GSA Annual Meeting in Phoenix, Arizona, USA - 2019

Paper No. 92-4
Presentation Time: 8:55 AM


REINERS, Peter W., University of Arizona, Geosciences, 1040 E. 4th St., Tucson, AZ 85721-0001

In many parts of the Colorado Plateau sandstone units stratigraphically bounded by relatively impermeable lithologies show distinctive top-down white to red/brown color gradients. Bleaching of early-diagenetic ferric-iron grain coatings in the upper parts of these units, likely by migration of buoyant reduced fluids, provides one plausible explanation for this common pattern. Such sections may be useful for understanding subsurface paleofluid-rock systems, but few systematic observations have been made bearing on the geochemical, mineralogic, or geochronologic characteristics of these sections. Here I describe new observations from bleached sandstone sections in Jurassic or Permian sandstones from Canyonlands and Sedona regions. Three geologically similar sections show broadly similar patterns, with upper intervals characterized by extensive quartz overgrowths, pyrite pseudomorphs, very low concentrations of most trace elements, and large fractional iron loss compared with lower unbleached intervals. Between the upper and lower intervals is a zone of abundant calcite cement and strong enrichments in most trace elements. In some sections, concentric or pipe-like concretions of dense iron-oxide cement are present between the upper and intermediate intervals. Taken together these observations are consistent with lateral migration of buoyant reducing fluids along the tops of permeable sandstone sections, and dissolution and mobilization of iron, with only a small fraction reprecipitating as pyrite. Accumulations of dense iron-oxide cement in upper sections may represent localized saturation zones, possibly associated with dense downwelling plumes transporting solutes to intermediate depths where they precipitated with calcite and clay-rich cement.
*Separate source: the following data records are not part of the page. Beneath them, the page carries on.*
* orthorhombic Ba₃Zn₂Ga₃ (Cmcm, No. 63): DFT-r2SCAN average Bader volume of Ba 30.7 Å³, average Bader volume of Zn 22.8 Å³, average Bader volume of Ga 30.5 Å³
* monoclinic C₆H₁₀Cl₂N₂ (C2/c, No. 15): r2SCAN+rVV10 electron effective mass me* along the c direction 3.8 mₑ, electron effective mass perpendicular to the bc plane 8.7 mₑ, me*[010] 11 mₑ
* tetragonal Zr₂NbSn (P4/mmm, No. 123): DFT-r2SCAN Bader partial charge averaged over Zr sites 0.90 e, Bader partial charge averaged over Nb sites -0.56 e, Bader partial charge averaged over Sn sites -1.24 e
* rhombohedral LaIBrF (R3m, No. 160): r2SCAN+rVV10 shifted to the HSE06 gap real part of the refractive index at 589 nm with the electric field perpendicular to c 2.04, nc(589 nm) 2.06
* Na2CaNiF6 (P21/c): r2SCAN+U Ca NQCC (absolute value) 1.27 MHz, highest zero-field quadrupole resonance frequency of the Ca nuclei 0.264 MHz, Vzz at the Ni nucleus -1.07 ×10²¹ V/m², nickel electric field gradient (EFG) asymmetry parameter 0.58, Ni NQCC (absolute value) 4.19 MHz, highest zero-field quadrupole resonance frequency of the Ni nuclei 2.21 MHz
* orthorhombic Nd₂Zn₅Pb (Cmcm, No. 63): DFT-r2SCAN ratio of absorption cross-section to particle volume for a small sphere suspended in water at wavelengths of 400 to 700 nm 12 μm²/μm³, ratio of absorption cross-section to particle volume for a small sphere suspended in water at wavelengths of 700 to 1350 nm 5.2 μm²/μm³
* KCuTe (P63/mmc): r2SCAN+rVV10 K0 35 GPa
* YZnAlGe2 (P3m1): DFT-r2SCAN ratio of absorption cross-section to particle volume for a small sphere suspended in water at wavelengths of 400 to 700 nm 8.6 μm²/μm³, ratio of absorption cross-section to particle volume for a small sphere suspended in water at wavelengths of 700 to 1350 nm 3.4 μm²/μm³
* monoclinic C₉H₁₁MnN₉O₂ (C2/c, No. 15): r2SCAN+rVV10 site-averaged Mn spin moment (incl. induced contributions) 5 μB
* rhombohedral Sc₂AuSe (R3̄m, No. 166): DFT-r2SCAN CIELAB lightness 73, CIELAB a* 2, b* 13, CIELAB chroma C* 13
* orthorhombic Pd₅Cu₆Au (Immm, No. 71): DFT-r2SCAN Pd 4d contribution to N(EF) in states per eV per Pd atom 0.19, Cu 3d contribution to N(EF) in states per eV per Cu atom 0.15, Au 5d contribution to N(EF) in states per eV per Au atom 0.034
* rhombohedral PuZn₃As₃ (R3̄, No. 148): DFT-r2SCAN total magnetic moment per atom 0.00 μB/atom
* monoclinic Tl₂ReBr₄Cl₂ (C2/m, No. 12): r2SCAN+rVV10 DOS-weighted average of E − E_VBM over occupied Br 4p states -2.42 eV, chlorine 3p occupation number per atom 5.4, DOS-weighted average of E − E_VBM over occupied Cl 3p states -2.90 eV
* monoclinic K₄As₂Se₅ (P2₁/c, No. 14): r2SCAN+rVV10 E above hull 0.0 meV per atom, E_coh per atom 3.07 eV/atom, ρ_calc 3.32 g/cm³
* Nb2Zn3Al (R-3m): DFT-r2SCAN average Bader volume of Nb 17.1 Å³, average Bader volume of Zn 15.2 Å³, average Bader volume of Al 10.1 Å³
* monoclinic WO(PO₄) (C2/c, No. 15): r2SCAN+U largest local spin moment inside an integration sphere 0.44 μB, stabilization energy of the best altermagnetic state over the best competing magnetic state -9.9 meV per magnetic atom
* monoclinic BaNiZn₁₁ (C2/m, No. 12): DFT-r2SCAN g(EF) 0.44 per eV per atom
* tetragonal RhPt₉Sn₂ (P4/mmm, No. 123): DFT-r2SCAN magnetisation μ0M 0.19 T, degree of spin polarisation at the Fermi energy -19 %
* hexagonal Tb₅Si₃B (P6₃/mcm, No. 193): DFT-r2SCAN atomic volume 22.6 A^3/atom
* Sc4NiCu2Al (R-3m): DFT-r2SCAN product of resistivity and electron mean free path along the least favourable axis 14.2 ×10⁻¹⁶ Ω m²
* Zr4ZnIn (C2/m): DFT-r2SCAN Zr 4d contribution to N(EF) in states per eV per Zr atom 0.80, Zn 3d contribution to N(EF) in states per eV per Zn atom 0.013, In 5s contribution to N(EF) in states per eV per In atom 0.025, In 5p contribution to N(EF) in states per eV per In atom 0.45
* tetragonal LiAuGa₂Te₄ (I4̄, No. 82): r2SCAN+rVV10 electron effective mass m* 0.13 mₑ
* orthorhombic CsLaTeBr₂ (Cmcm, No. 63): r2SCAN+rVV10 Vzz at the Cs nucleus 5.68 ×10²¹ V/m², cesium electric field gradient (EFG) asymmetry parameter 0.33, Cs NQCC (absolute value) 0.471 MHz, highest zero-field quadrupole resonance frequency of the Cs nuclei 0.100 MHz, Vzz at the La nucleus -10.2 ×10²¹ V/m², lanthanum electric field gradient (EFG) asymmetry parameter 0.01
* tetragonal Sc₂ZnAl₂ (P4/mbm, No. 127): DFT-r2SCAN Zn NQCC (absolute value) 0.151 MHz, highest zero-field quadrupole resonance frequency of the Zn nuclei 0.045 MHz, Vzz at the Al nucleus -2.54 ×10²¹ V/m², aluminum electric field gradient (EFG) asymmetry parameter 0.47, Al NQCC (absolute value) 9.01 MHz, highest zero-field quadrupole resonance frequency of the Al nuclei 2.60 MHz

An entirely different type of bleaching is also seen in the Navajo sandstone in at least one region where vertically oriented dense iron-oxide cemented pipes show evidence for reduced iron transport to an oxidizing boundary at the Jurassic paleosurface. In all cases, (U-Th)/He dates of iron-oxides in these sections record only minimum ages of iron mobilization and redeposition, as indicated by clear evidence for recrystallization of reduced precursors (sulfide or carbonate) and/or late-stage U-uptake.